Wednesday, March 22, 2006

Poles in the UK

As one of the few EU countries to open its borders to workers from the new Member States, the UK has benefitted from an influx of primarily young Poles and other central Europeans prepared to leave their homes and families and take advantage of the opportunity offered to them in the UK.

There's quite a lot of hysterical ranting from the British gutter press about the new workers 'coming over here and taking our jobs' but the UK has really benefitted from the arrangement and other countries, most recently Spain, are following their lead and inviting the new members to be a *proper* part of the EU club.

I went to London at the weekend with a couple of Poles and saw evidence not only of the new generation of Poles to have taken up residence in Britain, but met some Poles who have been in the country for 40 years.

Marek's great-Uncle was in the RAF and is now a British citizen. 'They didn't want to, but I had fought for them and they had to let me become British' he told me, with a twinkle in his eye. His late brother-in-law was a Catholic priest who came to England and built up a Polish Catholic community in Ealing. We went into the church and heard the end of a mass, in Polish. I scanned the notice board which was crammed with posters for events, a mix of English and Polish. We walked past the kitchens, serving soup and Polish dishes to a group of pensioners.

Later we went to Fawley Court, a Christopher Wren stately home in Henley-on-Thames in which Marek's other great-Uncle, the Catholic priest, had lived and worked. The house and main park had been bought in 1953 by the Congregation of Marian fathers, who started a school for Polish boys and started renovating the estate. We met a very jolly Priest who ate Polish-style dinner with us, teased me and Marek about the absense of any wedding plans, and showed us round the museum and house.
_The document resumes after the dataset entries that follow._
First-principles data

| compound | symmetry | system | theory | calculated E<sub>g</sub>^dir [eV] |
|---|---|---|---|---|
| Li<sub>2</sub>SiO<sub>3</sub> (lithium metasilicate) | Cmc2<sub>1</sub>, No. 36 | r2SCAN-optimized structure | CAM-B3LYP | 10.84 |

{"compound": "rock-salt ZrN", "space_group": "Fm-3m", "method": "PBE", "unit cell dimension a [angstrom]": 4.584, "experimental value": "a = 4.56 Å (NaCl type)"}
{"compound": "In4P3N", "space_group": "P-43m", "method": "PBE", "unit cell dimension a [angstrom]": 5.730}
{"compound": "Pb5Se3Te2", "space_group": "C2/m", "method": "PBEsol", "unit cell dimension a [angstrom]": 7.638, "length of lattice vector b [angstrom]": 4.410, "length of lattice vector c [angstrom]": 18.17}
{"compound": "3R-Ta2CS2", "space_group": "R-3m", "method": "PBE+D3(BJ)", "unit cell dimension a [angstrom]": 3.259, "length of lattice vector c [angstrom]": 25.12, "density ρ [g cm⁻³]": 9.444, "average nearest-neighbor distance ⟨dNN⟩ [angstrom]": 2.327, "average spacing between adjacent layers [angstrom]": 8.374, "experimental value": "a = 3.276, c = 25.62 Å (3-layer polytype, powder)"}
{"compound": "Hf2CN", "space_group": "P-1", "method": "r2SCAN", "unit cell dimension a [angstrom]": 3.244, "length of lattice vector b [angstrom]": 5.612, "length of lattice vector c [angstrom]": 5.616}
{"compound": "gallium aluminum antimonide GaAlSb2", "space_group": "Pm", "system": "In_Ga defect (site 2 of 3), 1-in-6 replacement", "method": "r2SCAN", "unit cell dimension a [angstrom]": 7.590, "length of lattice vector b [angstrom]": 4.383, "length of lattice vector c [angstrom]": 10.72, "⟨d⟩ from the doped site to its 4 NNs [angstrom]": 2.787, "ΔV/V (per-atom volumes) [%]": 1.714}
{"compound": "hexagonal close-packed Li", "system": "W_Li defect, 1-in-48 replacement", "method": "PBEsol", "unit cell dimension a [angstrom]": 3.037, "length of lattice vector c [angstrom]": 4.928, "⟨d⟩ from the doped site to its 12 NNs [angstrom]": 2.859, "ΔV/V (per-atom volumes) [%]": -3.525}
{"compound": "Sn3GeO8", "space_group": "Pmmm", "method": "r2SCAN", "unit cell dimension a [angstrom]": 3.133, "length of lattice vector b [angstrom]": 6.595, "length of lattice vector c [angstrom]": 6.663}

pyrite-type palladium pernitride, (110) facet, 5.1 Å thin film; DFT (PBEsol); specific surface energy -0.4 J m-2
Cs2PtBi2 in Cmcm; GW (G0W0@r²SCAN); calculated energy gap 0.9 eV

Simulation summary

| formula | space group | case | functional | result |
|---|---|---|---|---|
| NaIn2I3 | Immm | (001) surface, 7.2 Å film | PET-OMat-S (machine-learned potential) | E_surf 0.11 J/m² |
| Ba2ZnSi3 | Fmmm | Cu_Zn defect, 1/4 substitution | r2SCAN meta-GGA | substitution energy -0.07 eV |
| Y2Ni2Cu3(100) surface | C2/m | d_slab = 13.2 Å | r2SCAN+rVV10 | E_surf 1.39 J/m² |
| CaSnS2(101) surface | P4/nmm | d_slab = 7.6 Å | r2SCAN meta-GGA | computed VBM–CBM gap 1.68 eV |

I never realised that Polish was going to be such a useful language to learn but in the four days we were in London, we met Polish tourists and Polish hotel staff and heard Polish being spoken on the streets. When we walked down the road we saw signs for Polish beer, newspaper racks for Polish papers and were told about Polish shops. Forget the Chinese, I reckon the Poles are going to be the superpower of tomorrow.
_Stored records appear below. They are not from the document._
DFT results

crystal & symmetry & theory & volume-normalized absorption cross section of a small nanosphere in water (400–700 nm) [μm²/μm³] & volume-normalized absorption cross section of a small nanosphere in water (700–1350 nm) [μm²/μm³] \\
\hline
SrNiIrAs2 & I-4m2 & r2SCAN & 22 & 9.0 \\
SnGa2In9 & P4/mmm & r2SCAN & 3.6 & 1.1 \\
Hf4InGaP2 & P-6m2 & r2SCAN & 13 & 5.4 \\
NiRhIn2 & P4/mmm & r2SCAN & 22 & 8.0 \\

Pd4S (tetrapalladium sulfide) in P-42_1c by r2SCAN meta-GGA (remark: +0.92 eV and +1.42 eV on other faces) → adsorption energy of O by r2SCAN 1.05 eV
Ca2Ga3 in Fdd2, (120)-oriented surface by r2SCAN meta-GGA → work function 3.6 eV
Y7NbSi8O28 in P1 by HSE06 hybrid DFT → calculated band gap 2.2 eV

At 3/22/2006 03:57:00 PM, Blogger Gustav said...

And we don't blink an eye when we walk down a street in Warsaw with signs in English, with English bookshops and restaurants with English or American food. Hearing English in Warsaw, Krakow, Wroclaw or Gdansk is hardly surprising.
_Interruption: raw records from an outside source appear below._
- Mg3Hg2Se5 (space group I-4m2): LAK hole mass (harmonic mean over directions) 0.455 m_e
- CdI2-type NiO2: rVV10+SOC calculated band gap 0.81 eV
- NiSe2 (space group R-3m), on the lattice of NiS2: optB88-vdW density of states within about 0.2 eV of the Fermi level 0.606 states/eV per atom, mean Fermi velocity 4.186 10⁵ m/s
- AuZn2Sn (space group P4/mmm): hybrid DFT (HSE06) (remark: doubtful: it includes the strain energy of another functional's geometry) formation energy 0.03 eV per atom
- V3IrN (space group #221), using the Fe3IrN cell parameters: DFT (r2SCAN) density of states within about 0.2 eV of the Fermi level 0.708 states/eV per atom
- Hf4Co2NiPt (space group Pm), at 20 GPa: OFR2 density of states within about 0.2 eV of the Fermi level 0.638 states/eV per atom
- Zn2SnHfO6 (space group R3): vdW-DF formation energy -2.20 eV per atom
- NiPtAg4Cu10 (space group #6): EAM (force field) volume 13.5 Å³ per atom
- VAu4 (space group #12), applied [010]–[100] shear of +1.2%: PBEsol+DMFT largest lasting moment of a d shell in the paramagnet 2.778 μB, largest instantaneous moment of a d shell 3.097 μB
- Ni3P2 (space group #115), +3% axial strain in the [100] direction: DFT-PBEsol density of states within about 0.2 eV of the Fermi level 0.722 states/eV per atom, energy relative to the unstrained cell 1.975 meV/atom, uniaxial stress, positive in tension 1.460 GPa
- Ag3Cd2SbO6 (space group #12): MACE-MPA-0 (machine-learned potential) bulk modulus 88 GPa
- Cr6Al2GaB6 (space group C2/m), +3% biaxial strain in the (100) plane: OFR2 density of states within about 0.4 eV of the Fermi level 0.648 states/eV per atom
- Mn2NiZnC (space group #123): SCAN (remark: doubtful) volume 11.7 Å³ per atom
- CoPdB2 (space group #14), +2% strain along the [010] axis, no transverse cell relaxation: DFT-PBEsol mean distance to the nearest neighbour 1.978 Å, shortest distance from B to its first shell of neighbours 1.728 Å, longest distance from B to its first shell of neighbours 1.827 Å
- Ti5Pb (space group Cmmm): MACE-MPA-0 (machine-learned potential) (remark: doubtful: it relaxed to a cell whose proportions differ from the given one's by over 8%) bulk modulus 110 GPa
- YScCO (space group #186): hybrid DFT (HSE06) calculated band gap 2.20 eV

Simulation summary

formula	theory	shortest Ta-Si distance (adsorbate Ta, surface Si) [Å]	shortest bond from adsorbate Ta to surface Ta [Å]	Ta–F bond length in the adsorbate [Å]
TaF adsorbed on the Si-terminated TaSi2(10-12) surface	rev-vdW-DF2	2.55	3.16	1.89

Welcome to the new world order of labor mobility.

Fun, ain't it?

At 3/22/2006 04:21:00 PM, Blogger Aaron Fowles said...

Check this out:

I don't agree that Poland is going to be the superpower of tomorrow. Chicago has had advertisements for Polish beer for about 100 years now and nothing's happened. Granted it's different than the situation in London where, to the best of my knowledge, Polish is absolutely ubiquitous and not confined to one neighborhood.